Dancing in the streets? Better try riding the trainer first

  By Patrick O'Grady
 Mad Dog Media

THINKING AHEAD IS NOT MY LONG SUIT.
I muddle around in the moment, waiting for my past to catch up with me, while the future lurks in some dark alley up ahead, probably with a piece of lead pipe in one knobby hand.

  The past caught up in February, when I realized that I hadn't ridden a bike in weeks (it wasn't much of a chase; about like Gord Fraser reeling in Nathan Lane).

  The future was peeking around the corner of late March, when I was to be at Sea Otter, where people often ride bikes and insist you accompany them.

  I checked the thermometer and its festive sheath of icicles. Still loitering around zero, with the ever-popular wind out of the northwest. I checked my legs. All wrong. Hairy, white, and weirdly muscled from running around in the snow like an Iditarod musher thrown from his sled.
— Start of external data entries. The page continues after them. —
First-principles data

According to DFT-r2SCAN, Y2Zn17 (space group R-3m) ((0001)-plane biaxial strain: +2.4%) has a unit-cell parameter a of 9.080 Å, a c lattice constant of 12.82 Å, a mass density of 7.016 g cm⁻³, a mean NN distance of 2.608 Å, a distance from zinc to the closest atom in its first coordination shell of 2.538 Å and a longest Zn–neighbour distance in the first coordination sphere of 3.221 Å. Experiment gives unstrained Y2Zn17 (R-3m) a = 8.971, c = 13.139 Å (single crystal, single-crystal diffraction).

At the DFT-HSE06 level, Pb2CdSnTe4 (space group R3m) (at 1 GPa) shows a unit-cell parameter a of 4.479 Å, a c lattice constant of 43.53 Å, a mass density of 7.614 g cm⁻³, a mean NN distance of 3.129 Å, a distance from tin to the closest atom in its first coordination shell of 3.138 Å and a longest Sn–neighbour distance in the first coordination sphere of 3.158 Å.

According to r²SCAN+D3(BJ), ordered TiTaSe3.5Te0.5 (space group Pm) ((001)-plane biaxial strain: -2%) has a unit-cell parameter a of 6.005 Å, a length of lattice vector b of 3.457 Å, a c lattice constant of 12.72 Å, a mass density of 7.159 g cm⁻³, a mean NN distance of 2.566 Å and a distance from tantalum to the closest atom in its first coordination shell of 2.579 Å.

At the DFT-HSE06 level, CaCdPH (space group P63mc) shows a unit-cell parameter a of 4.249 Å, a c lattice constant of 9.813 Å, a mass density of 3.994 g cm⁻³, a mean NN distance of 2.208 Å, a distance from phosphorus to the closest atom in its first coordination shell of 2.578 Å and a longest P–neighbour distance in the first coordination sphere of 2.578 Å.

At the DFT-PBEsol level, CoFe (space group Cmme) shows a unit-cell parameter a of 2.775 Å, a length of lattice vector b of 3.960 Å, a c lattice constant of 7.904 Å, a mass density of 8.778 g cm⁻³ and a mean NN distance of 2.406 Å. Experiment gives CoFe (phase not stated) a density of 8031 kg/m³.

At the DFT-r2SCAN level, AgAuCu2In8 (space group I4/mmm) (remark: doubtful: the k-mesh, or the interpolation on it, may be too coarse) shows a unit-cell parameter a of 6.385 Å and a c lattice constant of 13.11 Å.

At the DFT-r2SCAN level, HgCr2O4 (space group I41/amd) shows a unit-cell parameter a of 6.160 Å, a c lattice constant of 8.622 Å, a mass density of 7.484 g cm⁻³, a mean NN distance of 2.033 Å, a distance from mercury to the closest atom in its first coordination shell of 2.192 Å and a longest Hg–neighbour distance in the first coordination sphere of 2.192 Å. Experimentally, HgCr2O4 (cubic F, Fd-3m) has a density of 7540 kg/m³.

At the DFT-r2SCAN level, Nb5CN4 (space group R-3m) shows a unit-cell parameter a of 3.137 Å, a c lattice constant of 38.27 Å, a mass density of 8.136 g cm⁻³, a mean NN distance of 2.196 Å, a distance from niobium to the closest atom in its first coordination shell of 2.177 Å and a longest Nb–neighbour distance in the first coordination sphere of 2.283 Å.

According to DFT-r2SCAN, Zr3CN2 (space group P-6m2) has a unit-cell parameter a of 3.221 Å, a c lattice constant of 16.59 Å, a mass density of 6.988 g cm⁻³ and a mean NN distance of 2.288 Å.

According to DFT-r2SCAN, ScCrO4 (space group I41/amd) (FM state) has a unit-cell parameter a of 6.797 Å, a c lattice constant of 6.093 Å, a mass density of 3.798 g cm⁻³ and a mean NN distance of 1.775 Å.

According to DFT-PBEsol, Na2AuCoO4 (space group Pm) (at 4 gigapascals) has a unit-cell parameter a of 3.286 Å, a length of lattice vector b of 5.630 Å, a c lattice constant of 5.704 Å, a mass density of 6.013 g cm⁻³, a mean NN distance of 1.959 Å and a distance from gold to the closest atom in its first coordination shell of 1.975 Å.

At the DFT-r2SCAN level, Bi2GeO5 (space group Cmc21) (-1% biaxial strain in the (100) plane) shows a unit-cell parameter a of 15.85 Å, a length of lattice vector b of 5.466 Å, a c lattice constant of 5.346 Å, a mass density of 8.182 g cm⁻³, a mean NN distance of 1.964 Å and a distance from oxygen to the closest atom in its first coordination shell of 1.734 Å. As measured, Bi2GeO5 (Cmc21) has a = 15.667, b = 5.493, c = 5.376 Å (diffraction, on the paper's own axes).

At the DFT-r2SCAN level, RuInO4 (space group P21/c) (+3% biaxial strain in the (001) plane) shows a unit-cell parameter a of 5.856 Å, a length of lattice vector b of 4.901 Å, a c lattice constant of 5.499 Å, a mass density of 6.342 g cm⁻³, a mean NN distance of 1.974 Å and a distance from oxygen to the closest atom in its first coordination shell of 1.932 Å.

According to DFT-r2SCAN, Fe6Si (space group R-3m) (no spin) has a unit-cell parameter a of 3.858 Å, a c lattice constant of 16.71 Å, a mass density of 8.402 g cm⁻³ and a mean NN distance of 2.298 Å.

According to DFT-r2SCAN, Co7Si (space group Fm-3m) has a unit-cell parameter a of 7.022 Å, a mass density of 8.454 g cm⁻³ and a mean NN distance of 2.483 Å.

According to r²SCAN+D3(BJ), C16H14IN3S2 (space group P1) has a unit-cell parameter a of 4.017 Å, a length of lattice vector b of 7.756 Å, a c lattice constant of 13.10 Å, a mass density of 1.812 g cm⁻³, a mean NN distance of 1.219 Å and a distance from hydrogen to the closest atom in its first coordination shell of 1.074 Å.

At the DFT-HSE06 level, KAlSeS (space group C2) shows a unit-cell parameter a of 8.159 Å, a length of lattice vector b of 11.10 Å, a c lattice constant of 5.954 Å, a mass density of 2.503 g cm⁻³ and a mean NN distance of 2.553 Å.

At the DFT-PBEsol level, U2Rh2Sn (space group P4/mbm) shows a unit-cell parameter a of 7.531 Å, a c lattice constant of 3.484 Å, a mass density of 13.46 g cm⁻³, a mean NN distance of 2.762 Å, a distance from uranium to the closest atom in its first coordination shell of 2.721 Å and a longest U–neighbour distance in the first coordination sphere of 2.885 Å. When it is measured, a = 7.529 Å.

According to DFT-r2SCAN, ordered In0.75Ga0.25P (space group R-3m) has a unit-cell parameter a of 3.819 Å, a c lattice constant of 37.50 Å, a mass density of 5.658 g cm⁻³, a mean NN distance of 2.683 Å, a distance from gallium to the closest atom in its first coordination shell of 2.606 Å and a longest Ga–neighbour distance in the first coordination sphere of 2.606 Å.

According to HSE06+D3, SbCl5 (space group P63/mmc) (at 1.5 GPa) has a unit-cell parameter a of 7.198 Å, a c lattice constant of 7.722 Å, a mass density of 2.866 g cm⁻³, a mean NN distance of 2.303 Å, a distance from antimony to the closest atom in its first coordination shell of 2.286 Å and a longest Sb–neighbour distance in the first coordination sphere of 2.337 Å. In the lab, SbCl5 (hexagonal, P63/mmc) at ambient pressure shows a = 7.49, c = 8.01 Å.

According to DFT-r2SCAN, Ti8Co7Ir (space group I4/mmm) has a unit-cell parameter a of 8.496 Å, a c lattice constant of 6.020 Å, a mass density of 7.549 g cm⁻³, a mean NN distance of 2.582 Å, a distance from titanium to the closest atom in its first coordination shell of 2.570 Å and a longest Ti–neighbour distance in the first coordination sphere of 3.053 Å.

At the DFT-r2SCAN level, Zr6CuSn (space group Pm-3) (uniaxial [111] strain of +2%) shows a unit-cell parameter a of 5.552 Å, a mass density of 7.081 g cm⁻³, a mean NN distance of 2.803 Å, a distance from tin to the closest atom in its first coordination shell of 3.102 Å, a longest Sn–neighbour distance in the first coordination sphere of 3.136 Å and a ⟨ε_⊥⟩ of -0.599 %.

At the DFT-HSE06 level, CaTiP2O8 (space group C2/m) shows a unit-cell parameter a of 8.040 Å, a length of lattice vector b of 5.213 Å, a c lattice constant of 7.051 Å, a mass density of 3.124 g cm⁻³, a mean NN distance of 1.622 Å and a β (conventional cell) of 91.09 °.

At the DFT-HSE06 level, SrPbMo2O8 (space group I-4) (uniaxial [001] strain of -1.6%) shows a unit-cell parameter a of 5.474 Å, a c lattice constant of 11.91 Å, a mass density of 5.720 g cm⁻³, a mean NN distance of 1.902 Å, a distance from lead to the closest atom in its first coordination shell of 2.600 Å and a longest Pb–neighbour distance in the first coordination sphere of 2.668 Å.

According to DFT-r2SCAN, Hf3Ru2Ni (space group P4/mmm) has a unit-cell parameter a of 3.205 Å, a c lattice constant of 9.647 Å, a mass density of 13.34 g cm⁻³ and a mean NN distance of 2.773 Å.

According to r²SCAN+D3(BJ), Zr3SSe3Te2 (space group P3m1) ((0001)-plane biaxial strain: -2.4%) has a unit-cell parameter a of 3.729 Å, a c lattice constant of 19.27 Å, a mass density of 5.708 g cm⁻³, a mean NN distance of 2.690 Å, a distance from sulfur to the closest atom in its first coordination shell of 2.565 Å and a longest S–neighbour distance in the first coordination sphere of 2.565 Å.

At the r²SCAN+D3(BJ) level, ZrS2O6 (space group P-3m1) shows a unit-cell parameter a of 5.332 Å, a mass density of 3.187 g cm⁻³ and a mean NN distance of 1.584 Å.

According to HSE06+D3, ScSb3Se4Te2 (space group Cm) (uniaxial [010] strain of -2%) has a unit-cell parameter a of 20.24 Å, a length of lattice vector b of 3.934 Å, a c lattice constant of 7.306 Å, a mass density of 5.632 g cm⁻³, a mean NN distance of 2.711 Å and a distance from selenium to the closest atom in its first coordination shell of 2.641 Å.

At the DFT-r2SCAN level, HfCuGeSi (space group P4/nmm) shows a unit-cell parameter a of 3.722 Å, a c lattice constant of 8.996 Å, a mass density of 9.136 g cm⁻³ and a mean NN distance of 2.545 Å.

At the DFT-PBEsol level, FeNi6Ge (space group P4/mmm) (uniaxial [001] strain of +1.6%) shows a unit-cell parameter a of 3.494 Å, a c lattice constant of 7.111 Å, a mass density of 9.194 g cm⁻³, a mean NN distance of 2.470 Å, a distance from germanium to the closest atom in its first coordination shell of 2.471 Å and a longest Ge–neighbour distance in the first coordination sphere of 2.515 Å.

At the DFT-HSE06 level, scheelite-type yttrium vanadate (uniaxial [001] strain of -4.5%) shows a unit-cell parameter a of 5.084 Å, a c lattice constant of 10.70 Å, a mass density of 4.896 g cm⁻³, a mean NN distance of 1.812 Å, a distance from yttrium to the closest atom in its first coordination shell of 2.315 Å and a longest Y–neighbour distance in the first coordination sphere of 2.381 Å. Experimentally, unstrained YVO4 (I41/a) has a = 5.04, c = 11.24 Å (powder, X-ray diffraction). Experimentally, unstrained YVO4 (I41/amd) has a density of 4.22 g/cm³ (298 K).

According to DFT-r2SCAN, Cr3Rh4 (space group I4/mmm) (-3% biaxial strain in the (001) plane) has a unit-cell parameter a of 2.559 Å, a c lattice constant of 26.56 Å, a mass density of 10.84 g cm⁻³, a mean NN distance of 2.550 Å, a distance from rhodium to the closest atom in its first coordination shell of 2.550 Å and a longest Rh–neighbour distance in the first coordination sphere of 2.788 Å.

  Time to start riding the wind trainer.

  Get Down, Get Down. Now, the only thing I despise more than USA Cycling, right-wing zealotry, politicians, sobriety, the Eternal Revenue Service, Boulder, Fords, payment 60 days after publication, dopers in Lycra, SUVs, Las Vegas, Motel 6, mass merchants, the Front Strange, retarded motorists, Critical Massholes, cows on my 'cross course and winter, is the wind trainer.

  I can't even look at one of the infernal contraptions without remembering a friend's tales of his dad's World War II service. He and the rest of the 101st Airborne were trapped at Bastogne, during the Battle of the Bulge, and one of his duties was pedaling a wind-trainer-like generator that kept a radio working.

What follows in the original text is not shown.